The Russian city of Sochi is known as a popular seaside destination and for having hosted the 2014 Winter Olympics. But what most people don’t know about the seaside city is that it is home to a special type of residential complexes – so-called “Russian Favelas” made up of Soviet-era car garages converted into 3, 4 even 5-storey homes.

Having a garage built into a house or apartment building isn’t unusual at all, but while in the US they are considered annexes to the main building, in the Russian city of Sochi, it’s the other way around. The garage is the main building upon which owners have built several storey residential annexes which they then rent out to migrants or families too poor to afford conventional homes. In order to avoid having to register these bizarre residential buildings as actual houses and paying higher taxes, owners maintain the ground floor as garages, preferring instead to build as many storeys on top of them as legally possible to maximize their profits.

Photo: AFY.ru

Residential garages started springing up like mushrooms all over Sochi, during the early 1990s, when amendments made to the city planning code allowed owners and garage cooperative members to expand the structures vertically. In a popular resort city like this, real estate has always been pretty expensive, and entrepreneurs quickly realized that they could use their garages to provide affordable housing without having to invest too much.

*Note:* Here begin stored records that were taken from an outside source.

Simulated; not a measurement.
{"formula": "Sr3Pd2Sb3", "space_group": "Cmcm", "property": "electric field gradients and quadrupole couplings", "method": {"name": "r²SCAN+rVV10", "program": "our DFT code", "known_error": "In our tests on 74 crystals, 83 quadrupole couplings of various elements lay typically 10% from the measured ones, and within 25% four times in five, though small ones can be far off."}, "notes": ["The gradients are for atoms at rest. Vzz is the tensor's principal value of largest size. A coupling is the size of eQVzz/h, for the isotope's tabulated quadrupole moment Q (Stone, IAEA, INDC(NDS)-0833, 2021). A site's number counts its element's sites in the structure's order.", "Spin–orbit coupling is left out, which can move the gradients at and beside Sb. In our tests it moved some heavy elements' by next to nothing, and Bi's in Bi₂Se₃ by over half.", "The gradient at Pd is what is left of large parts that cancel. In our repeats of gradients over 0.3 × 10²¹ V/m² that passed our other checks, our DFT code's and VASP's sizes differed by over a quarter at 3 of 36 sites of Pd and 12 of 55 of Pt."], "caution": "Some of these results are doubtful; see the notes after them.", "values": {"sites": {"Sr1": {"Vzz_1e21_V_per_m2": -2.02, "asymmetry": 0.01, "isotope": "87Sr", "quadrupole_coupling_size_MHz": 14.9, "highest_NQR_line_MHz": 2.48}, "Sr2": {"Vzz_1e21_V_per_m2": 1.53, "asymmetry": 0.34, "isotope": "87Sr", "quadrupole_coupling_size_MHz": 11.3, "highest_NQR_line_MHz": 1.87}, "Pd": {"Vzz_1e21_V_per_m2": 4.45, "asymmetry": 0.62, "isotope": "105Pd", "quadrupole_coupling_size_MHz": 71.0, "highest_NQR_line_MHz": 20.0}, "Sb1": {"Vzz_1e21_V_per_m2": 11.2, "asymmetry": 0.91, "Vzz_axis": "along c", "isotope": "121Sb", "quadrupole_coupling_size_MHz": 148, "highest_NQR_line_MHz": 39.6}, "Sb2": {"Vzz_1e21_V_per_m2": 29.9, "asymmetry": 0.17, "Vzz_axis": "at 67° to its shortest bond (to Pd)", "isotope": "121Sb", "quadrupole_coupling_size_MHz": 393, "highest_NQR_line_MHz": 117}}}, "structure": {"cell": {"a": 4.734, "b": 11.429, "c": 15.817}, "sites": [["Sr", "4c", 0, 0.1283, 0.25], ["Sr", "8f", 0, 0.4103, 0.1096], ["Pd", "8f", 0, 0.2982, 0.5965], ["Sb", "4c", 0, 0.8274, 0.25], ["Sb", "8f", 0, 0.1222, 0.0362]], "relaxed_in": "r²SCAN+rVV10", "starting_structure": "a calculated one from the Alexandria database"}, "ground_state": {"method": "r²SCAN+rVV10", "program": "our DFT code", "energy_above_hull_meV_per_atom": 13, "magnetic_order": "none"}, "notes_on_the_results": {"notes": ["By Löwdin's projections, Sb1's p orbital along the axis of Vzz holds 1.21 electrons, and the two across it 1.33 each on average; Sb2's p orbital along the axis of Vzz holds 0.97 electrons, and the two across it 1.29 each on average. These counts move charge from anions to cations, so they compare only between sites with like neighbours, and to about 0.03 electron. In our tests such counts followed large changes of a gradient, but not always those of about 10%.", "At Sr1, Sr2 and Pd, a coarser mesh of k-points may change the gradient by up to a quarter, or by 0.04 × 10²¹ V/m² where it is small.", "Where the asymmetry is near 1, Vzz's sign and axis say little."]}, "run_times": {"this_property": ["Our DFT code, r²SCAN+rVV10 single point with electric field gradients, 2 runs (16 atoms): 24 s (288 k-points) and 29 s (480 k-points) on 16 vCPUs (AMD EPYC).", "Our DFT code, r²SCAN+rVV10 single point (16 atoms, 288 k-points): 31 s on 16 vCPUs (AMD EPYC).", "Together these used 22 vCPU-minutes."]}}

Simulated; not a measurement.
{"formula": "Y2AuZn3", "space_group": "Fmmm", "property": "electric field gradients and quadrupole couplings", "method": {"name": "r²SCAN", "program": "dft", "known_error": "In our tests on 74 crystals, 83 quadrupole couplings of various elements lay typically 10% from the measured ones, and within 25% four times in five, though small ones can be far off."}, "notes": ["The gradients are for atoms at rest. Vzz is the tensor's principal value of largest size. A coupling is the size of eQVzz/h, for the isotope's tabulated quadrupole moment Q (Stone, IAEA, INDC(NDS)-0833, 2021). A site's number counts its element's sites in the structure's order. The gradients are calculated with harder PAW data than usual, which can change the gradients at elements other than Au by about a tenth.", "Spin–orbit coupling is left out, which can move the gradients at and beside Au. In our tests it moved some heavy elements' by next to nothing, and Bi's in Bi₂Se₃ by over half."], "caution": "Some of these results are doubtful; see the notes after them.", "values": {"sites": {"Y1": {"Vzz_1e21_V_per_m2": 1.97, "asymmetry": 0.91}, "Y2": {"Vzz_1e21_V_per_m2": -2.52, "asymmetry": 0.6}, "Zn1": {"Vzz_1e21_V_per_m2": 10.7, "asymmetry": 0.09, "isotope": "67Zn", "quadrupole_coupling_size_MHz": 31.5, "highest_NQR_line_MHz": 9.43}, "Zn2": {"Vzz_1e21_V_per_m2": 9.01, "asymmetry": 0.06, "isotope": "67Zn", "quadrupole_coupling_size_MHz": 26.6, "highest_NQR_line_MHz": 7.97}}}, "structure": {"cell": {"a": 7.027, "b": 8.916, "c": 15.504}, "sites": [["Y", "8f", 0.25, 0.25, 0.25], ["Y", "8g", 0.2451, 0, 0], ["Au", "8i", 0, 0, 0.1671], ["Zn", "8i", 0, 0, 0.3368], ["Zn", "16m", 0, 0.2454, 0.4184]], "relaxed_in": "r²SCAN", "starting_structure": "a calculated one from the Alexandria database"}, "ground_state": {"method": "r²SCAN", "program": "dft", "energy_above_hull_meV_per_atom": 13, "magnetic_order": "none"}, "notes_on_the_results": {"notes": ["By Löwdin's projections, Au's d orbitals hold 9.62 electrons, and dxy + dx²−y² − (dxz + dyz)/2 − dz² is −0.03, with z along the axis of Vzz. These counts move charge from anions to cations, so they compare only between sites with like neighbours, and to about 0.03 electron. A positive imbalance makes Vzz more positive, but uneven p orbitals, which aren't counted, often outweigh it.", "At Y1, Y2, Zn1 and Zn2, a coarser mesh of k-points may change the gradient by up to a quarter, or by 0.04 × 10²¹ V/m² where it is small.", "Where the asymmetry is near 1, Vzz's sign and axis say little."]}, "run_times": {"this_property": ["r²SCAN single point with electric field gradients, 2 runs (12 atoms, 800 eV cutoff): 26 s (384 k-points) and 58 s (768 k-points) on 16 vCPUs (AMD EPYC).", "r²SCAN single point (12 atoms, 384 k-points): 17 s on 16 vCPUs (AMD EPYC).", "Together these used 27 vCPU-minutes."]}}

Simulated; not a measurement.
{"formula": "RbLuCoO3", "space_group": "Cmcm", "property": "band gap", "method": {"name": "HSE06, without phonons or spin–orbit coupling", "program": "dft", "known_error": "In our tests on 44 magnetic insulators of 3d metals, HSE06 missed the measured gap, mostly an edge of absorption, by 0.7 eV on average, and was usually too wide."}, "notes": ["Whether the gap is direct is judged in the zone of the magnetic cell, which is twice as large as the crystal's primitive cell and folds its bands.", "Excitations within a partly filled d shell can absorb light far below this gap.", "The remaining notes are on the crystal's structure and ground state.", "r²SCAN+U can choose the wrong magnetic order, or give one to a crystal that really has none."], "values": {"band_gap_eV": 3.58, "gap_type": "direct", "least_direct_gap_eV": 3.58, "sizes_of_the_largest_moments_within_atomic_spheres_μB": {"Co": 2.4}}, "structure": {"cell": {"a": 3.468, "b": 12.748, "c": 8.961}, "sites": [["Rb", "4c", 0, 0.28, 0.25], ["Lu", "4a", 0, 0, 0], ["Co", "4c", 0, 0.5538, 0.25], ["O", "4c", 0, 0.97, 0.25], ["O", "8f", 0, 0.3935, 0.5496]], "relaxed_in": "r²SCAN+U (U = 2.3 eV on Co)", "starting_structure": "a calculated one from the Open Quantum Materials Database"}, "ground_state": {"method": "r²SCAN+U", "program": "dft", "energy_above_hull_meV_per_atom": 68, "band_gap_eV": 2.49, "magnetic_order": "antiferromagnetic"}, "run_times": {"this_property": ["HSE06 single point with band energies (24 atoms, 20 k-points, bands at 8 k-points, spin-polarised): 57 s on 16 vCPUs (Intel Xeon)."]}}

Photo: mischa-a/Foto Terra

Nowadays, you’d be hard-pressed to find an old concrete garage in Sochi without at least 2 storeys of living quarters built on top of it. The sturdiest of them have as many as 4 storeys and look like small apartment buildings. The only giveway is the metal door façade on the ground floor, which, as I mentioned, is a necessity to keep taxes low.

Photo: Pobegvsochi.ru

While some of the residential garages that make up Russia’s favelas can look better than actual homes, from a purely legal standpoint, they are still only garages. That means that they don’t have to abide by sanitary and epidemiological standards, and, in most cases, don’t have basic amenities like running water, heating, sufficient electricity or toilets (due to lack of plumbing).

Photo: YouTube screengrab

Sochi authorities have been trying to solve the problem of residential garages for many years, but so far they’ve had very little success. Demolition is out of the question, as according to the law, the right to private property is inviolable, especially since the living quarters were built in accordance with the city’s planning codes. And since the structures are technically just garages, it’s hard to force the owners to ensure that the living quarters above conform with housing standards.

 

Police in Sochi have been conducting raids, but they can only do so when they have clear evidence that the owner is renting the space illegally.

 

For now, the Russian favelas of Sochi are here to stay and local authorities admit that undoing decades of corruption and erratic building will take a great deal of time.